Once a location of a mobile phone has been determined various attributes of the mobile phone user can be inferred. For example, if the location of a mobile phone is consistently within the same geographic area between 11:00 pm and 4:00 am for an extended number of days, it can be inferred that the mobile phone user is domiciled within the geographic area. This feature may be of particular value when a home address of the mobile phone user is not otherwise known. Accordingly, in at least one embodiment the present invention provides a method for determining the geographical area in which a customer is domiciled.
Once a domicile of a mobile phone user has been determined, various demographic attributes can be inferred and associated with the mobile phone user. For instance, demographic data associated with the geographical area can be associated directly with the mobile phone user. In at least one embodiment, the demographic data can be based upon information gathered in a recent government census. For example, within the United States Census, information is gathered relating to ethnicity, race, income, education, and other specific. This previously gathered demographic data, or a subset of the data, can be associated with the mobile phone user, such that the mobile phone user is assumed to be representative of the demographics of the geographic area.
In addition to determining a domicile and associated demographics of a mobile phone user, in at least one embodiment, the present invention can also provide real-time demographics of a geographical area. For example, a cellular network can be used to identify each of the mobile phone users that are within the geographical area of interest during the time of interest. The individual demographics of each identified mobile phone user can then be accessed to determine a real-time demographic profile of the area of interest.
An embodiment of the present invention for performing at least some of the above-described functions is depicted in
In at least one embodiment, the demographic processing module 100 is the central processing unit for determining demographic data within the system 150. The demographic processing module 100 is in communication with the storage unit 110. The storage unit 110 can store census data that was previously gathered by a governmental organization or some other organization. The storage unit 110 can also store updated demographic information that the demographic processing module 100 has calculated.
The demographic processing module 100 is also in communication with a location tracking processor 120 that provides the demographic processing module 100 with information relating to the location of various mobile phone users. In particular, the location tracking processor 120 sends information to and receives information from a location module 130. The location module 130 in turn is in communication with a variety of location determination components. For example, the location module 130 can receive location information from GPS units that are integrated into various mobile phones. Additionally, the location module 130 can use various cellular stations 210 to perform various localization techniques to determine the location of mobile phones.
When the location tracking processor 120 determines a location of a mobile phone, the location tracking processor 120 can save that location within the mobile location storage unit 140. Based upon the various locations of the mobile phone over time, the location tracking processor 120 can infer specific attributes with the mobile phone. For example, if the location tracking processor 120 identifies that a particular mobile phone has been located within a particular geographical area during nighttime hours for a threshold number of day, the location tracking processor 120 can infer that the user of the mobile phone is domiciled within the particular geographic area.

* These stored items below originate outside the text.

formula  space group  functional  optical absorption edge at 1 μm⁻¹ (direct transitions only) [eV]  calculated E_onset − Eg [eV]  optical absorption edge at 10 μm⁻¹ (direct transitions only) [eV]  optical absorption coefficient for vertical transitions at a wavelength of 589 nm [per μm]  η_max of an ideal 0.5 μm thick solar cell (direct transitions only) [%]
C2H12FN6O3P  Cm  r2SCAN+rVV10 shifted to the HSE06 gap  6.87  0.37  7.15  0.00  0.0
Rb2AgSrCl5  Cmc21  r2SCAN+rVV10 shifted to the HSE06 gap  4.69  0.09  6.84  0.00  0.0
CsLi2(NH2)3  Cmcm  r2SCAN+rVV10 shifted to the HSE06 gap  3.72  0.03  5.79  0.00  0.5
C10H8N2O2  C2/c  r2SCAN+rVV10 shifted to the HSE06 gap  3.70  0.01  3.77  0.00  0.5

DFT-PBEsol run on P impurity at the (10-13) symmetric tilt boundary with [1-210] tilt axis in hexagonal close-packed Ru, 0.67 nm² per solute atom (remark: only its sign in r2SCAN was checked against measurements) finished: Rice-Wang ΔW_sep per solute, no solute migration to a better surface site after cleavage (< 0 embrittling) = -1.58 eV
DFT (r2SCAN) run on Hf at the coincidence interface of Cu(111) with N-terminated TiN(111), one solute atom per 0.66 nm², matched at 4:3 surface cells, rotated by 30°, TiN strained by -2.4% and -2.4% (remark: this method missed its lab check; an idealized interface, with no sites tried inside the TiN; the two sides sheared, so it depends on the coverage) finished: ΔW_sep per solute atom (Rice-Wang), solute on the Cu fracture surface, negative for embrittlement = 2.56 eV, change in ideal work of separation per area, solute remaining on the Cu surface = 0.62 J/m2
DFT-PBEsol run on Co segregated to the coincidence interface between Ru(0001) and N-terminated TaN(0001) in the WC structure, 1.01 nm² of interface per solute atom, surface cell ratio 16:13, relative rotation 13.9°, residual TaN strain 2.2% / 2.2% (remark: the same calculation in r2SCAN missed its lab check; an idealized interface, with no sites tried inside the TaN; the fracture surfaces are metastable) finished: ΔW_sep per solute atom (Rice-Wang), solute on the Ru fracture surface, negative for embrittlement = 0.12 eV
DFT-PBEsol run on S substituting for Ti at the coincidence interface of C54 TiSi2(001) with Ru(0001), 1 solute atom per 0.79 nm², 1:3 surface cell match, 29.9° rotation, Ru strained by 2% and 1.4%, a < b < c setting (remark: the same calculation in r2SCAN missed its lab check; an idealized interface, with no sites tried inside the Ru; the conductor would break within itself first) finished: Rice-Wang ΔW_sep per solute, solute retained on the cleaved TiSi2 surface (< 0 embrittling) = -3.35 eV
RPBE run on Zn at the coincidence interface of Rh(111) with Ti-terminated TiN(111), one solute atom per 1.00 nm², matched at 16:13 surface cells, rotated by 13.9°, TiN strained by -0.4% and -0.4% (remark: the same calculation in r2SCAN missed its lab check; an idealized interface, with no sites tried inside the TiN; the conductor would break within itself first) finished: Rice-Wang ΔW_sep per solute, solute retained on the cleaved TiN surface (< 0 embrittling) = 0.22 eV
RPBE run on Nb at the Σ19 (116) symmetric tilt grain boundary about [1-10] in bcc Mo, 0.61 nm² per solute atom (remark: only its sign in r2SCAN was checked against measurements) finished: free-surface minus interface segregation energy per solute atom (Rice-Wang, negative = embrittling), with the most stable site on either fracture surface = 0.27 eV
RPBE run on In at the coincidence-site-lattice interface Cu(111)/bcc Ta(110), interfacial solute density of one atom per 0.78 nm², 14:10 surface cells in coincidence at 10.2°, tantalum layer strained by 3.1% and -2.7% (remark: the same calculation in r2SCAN missed its lab check; an idealized interface, with no sites tried inside the Ta; the conductor would break within itself first) finished: ΔW_sep per solute atom (Rice-Wang), solute on the Cu fracture surface, negative for embrittlement = -0.67 eV
DFT (r2SCAN) run on Co at the Σ5 (310)[001] symmetric tilt grain boundary in bcc Nb, one solute atom per 0.86 nm² (remark: only its sign was checked against measurements; the two sides sheared, so it depends on the coverage) finished: Rice-Wang ΔW_sep per solute, no solute migration to a better surface site after cleavage (< 0 embrittling) = 0.95 eV, change in work of separation per area, solute retained at the site exposed by cleavage = 0.18 J/m2
DFT (r2SCAN) run on interfacial C at coincident Cu(111)/w-AlN(0001) (Al-terminated), 0.72 nm² of interface per solute atom, surface cell ratio 13:9, relative rotation 13.9°, residual AlN strain -2.2% / -2.2% (remark: this method missed its lab check; an idealized interface, with no sites tried inside the AlN; the conductor would break within itself first) finished: ΔW_sep per solute atom (Rice-Wang), solute on the Cu fracture surface, negative for embrittlement = 0.45 eV, change in ideal work of separation per area, solute remaining on the Cu surface = 0.10 J/m2
DFT (r2SCAN) run on interstitial B at the (131) twin boundary in C54 TiSi2, one solute atom per 0.73 nm², with a the shortest axis and c the longest (remark: not checked against measurements) finished: free-surface minus interface segregation energy per solute atom (Rice-Wang, negative = embrittling), with the most stable site on either fracture surface = -0.43 eV, ΔW_sep per unit area with the solute on its preferred fracture surface, at the most stable site = -0.09 J/m2, free surface segregation energy E_seg (bulk TiSi2 interstitial reference, solute in its lowest-energy site on either fracture surface, exothermic negative) = -0.75 eV
rev-vdW-DF2 run on interfacial Ag in the Cu(111)/two-layer graphene coincidence supercell, 0.66 nm² per solute atom, 12:13 coincidence of surface unit cells, 16.1° in-plane rotation, strain in graphene of -1.5% and -1.5% (remark: the same calculation in r2SCAN missed its lab check; an idealized interface, with no sites tried inside the graphene) finished: per-solute change in Griffith work of fracture with the solute retained on the graphene surface (Rice-Wang theory, negative if embrittling) = 2.60 eV
r2SCAN+rVV10 run on S substituting for Mo at the coincidence interface of tetragonal MoSi2(110) with two sheets of graphene, 0.71 nm² per solute atom, 4:13 coincidence of surface unit cells, 13.9° in-plane rotation, strain in graphene of 2.1% and 1.8% (remark: the same calculation in r2SCAN missed its lab check; an idealized interface, with no sites tried inside the graphene) finished: Rice-Wang ΔW_sep per solute, solute retained on the cleaved MoSi2 surface (< 0 embrittling) = -1.76 eV, solute effect on work of separation, ΔW_sep per unit area, solute on the MoSi2 cleavage surface = -0.40 J/m2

In at least one embodiment, nighttime hours can comprise the hours between 8:00 pm-8:00 am, between 9:00 pm-7:00 am, between 10:00 pm-6:00 am, between 11:00 pm-5:00 am, between 12:00 pm-4:00 am, between 1:00 am-3:00 am, or through some other span of hours that individuals would normally be sleeping. Additionally, the threshold number of days required to infer a domicile can comprise a set span of days (e.g., one week, two weeks, one month, two months, three months, etc.), or can comprise a specific ratio of days. For example, the threshold may designate a mobile phone user as being domiciled within the geographic area that is the most common nighttime location of an associated mobile phone over a period of time. For instance, the location tracking processor 120 can determine that a mobile phone user is domiciled within a particular geographic area if an associated mobile phone was located in that geographic area during night time hours more often that it was located in any other geographic area during nighttime hours over a month period, or some other period of choice. Similarly, the location tracking processor 120 can determine that a mobile phone user is domiciled within a particular geographic area if the phone is located within that area during nighttime hours at least 2 out of every 3 days.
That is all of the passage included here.